Up close and personal with the founder of diversity consultancy Cultiv8 Solutions and board member of Town Hall Symphony Hall, Joel Blake
TELL US ABOUT YOURSELF
I’m Joel Blake OBE, board member of Town Hall Symphony Hall, multi-award winning businessman, founder of diversity consultancy Cultiv8 Solutions and growing business lead for Greater Birmingham & Solihull Local Enterprise Partnership (GBSLEP).
HOW DO YOU GET INTO TOWN?
I’m based at Baskerville House, so I commute in by train, which takes 20 minutes, or by car if I am travelling across the region for that day.
HOW’S THE COMMUTE?
By train it’s relatively easy. I don’t view e-mails until I get in, so I use this time to prepare for the day, either by listening to audio book or business/motivational videos. By car, again, I don’t listen to general radio. I’ll have some form of audio development CD on! It’s important to keep your mind clear and free from work first thing.

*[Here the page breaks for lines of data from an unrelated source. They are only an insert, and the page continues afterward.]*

crystal & space group & theory & remark & highest-frequency Γ mode without LO–TO splitting [cm-1] \\
\hline
CaRaGaGeN & P21/m & ML-r2SCAN+rVV10 & without LO-TO splitting & 618 \\
Sr$_{3}$MoO$_{6}$ & No. 14 & ML-r²SCAN & without LO-TO splitting & 761 \\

| Compound | Space group | Functional | κ_L (avg., isotopically pure, 300 K, r2SCAN-BTE) [W/m·K] |
|---|---|---|---|
| orthorhombic Mg3Li4P4 | Immm, no. 71 | ML-r2SCAN | 3.6 |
calcium borohydride borate (space group Cmc2_1, No. 36), Ca_i migration, ion charge: 2, path: the easiest
functional: ML-HSE06 on a learned potential's paths
E_mig: 1.98 eV

MgP2 (space group C2/c, No. 15), Mg_i migration, ion charge: 2, path: the easiest
functional: ML-HSE06 on a learned potential's paths
E_mig: 0.46 eV

ZnAl2TeSe3 (space group P2_1/c, No. 14), Te vacancy defect, at the chemical potential limit most favorable to the defect
functional: ML-r²SCAN+rVV10 with HSE06 band edges
remark: further charges may be stable
defect formation energy at mid-gap: 2.27 eV

Cr2NiRh (space group P4/mmm, No. 123), Rh_i migration, path: the easiest
functional: ML-r²SCAN on a learned potential's paths
E_mig: 0.64 eV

Learned estimates of DFT results for materials that may not exist (not calculations).

| Crystal | Symmetry | Case | Functional | Remark | Result |
|---|---|---|---|---|---|
| BaCoWO6 | P312 | - | ML-r2SCAN+U | - | predicted band gap 1.65 eV |
| monoclinic PaFe₄Co₃Si₃Ge₂ (012) surface | #6 | - | ML-r2SCAN | - | surface formation energy 1.76 J m-2 |
| P4/nmm InBi(001) on P-4m2 AlGaAs2(112) [zincblende (110)] | - | - | ML-r2SCAN+rVV10 | this method failed a lab check | W_sep 0.36 J m-2 |
| orthorhombic Li₂In₂AlGe₂As | #44 | vacant As site (Va(As)) | ML-DD-RSH-CAM | further charges may be stable | (0/+) defect level above the top of the valence band 0.45 eV |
Within an ML model of the study of adsorption in HSE06+D4 (starting from r²SCAN+rVV10's structures), an orthorhombic Pr2ZrS5(001) slab (Pnma, #62) is found to have an O* adsorption energy ΔE_ads (hybrid DFT, HSE06+D4) of 1.32 eV.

IS BRUM A GOOD PLACE TO WORK IN?
It’s the best. Just walking around you tend to bump into contacts, colleagues and even people who know me from Twitter who I’ve never met in person! The friendly and supportive vibe of the city makes it easier to do business – people cherish the opportunity to build relationships. But, as a city, we do need to balance that with more inclusive support to ensure we engage and include those who feel marginalised and not a part of the ‘city centre’.
I’m a bit of a ‘rebel in a suit’, so one day you might find me in Starbucks, another in one of our fabulous independents like 200 Degrees, or just inviting people to the office and making them a cuppa myself! I’m a peppermint or green tea kinda guy for future reference…
It depends who I’m meeting and why. For something more professional, I may have lunch in Primitivo in the heart of Colmore BID, or for something more senior it may be Cielo or even Opus. But knowing me, I might even take them to an inner city spot for a bit of cultural experience – jerk chicken and Guinness punch over a chicken caesar salad and a glass of vino… no contest!
I tend to find peace where I can, but you can’t beat a stroll along one of our many canals.
WHERE’S YOUR FAVOURITE PART OF THE CITY?
Pigeon Park (if you know, you know), the eclectic mix of people reminds you of the diversity, the opportunity, but also the reality of Birmingham. It makes you reflect on what your own contribution to the city is and why. We have come so far as a city yet have so much to do for ALL our citizens
Pitcher and Piano for a brandy and apple juice, one ice cube.
HOW CAN THE CITY BE MADE BETTER?
We need to have a more honest conversation on what it means to be an inclusive city and how we leave a legacy that future generations are both proud of and are empowered to evolve. Often, we have the same conversations that do not manifest into impact and I’m fed up of the talk. Birmingham is not just the city centre and the richness of diversity that we have ought to be something we celebrate and leverage, for the benefit of all.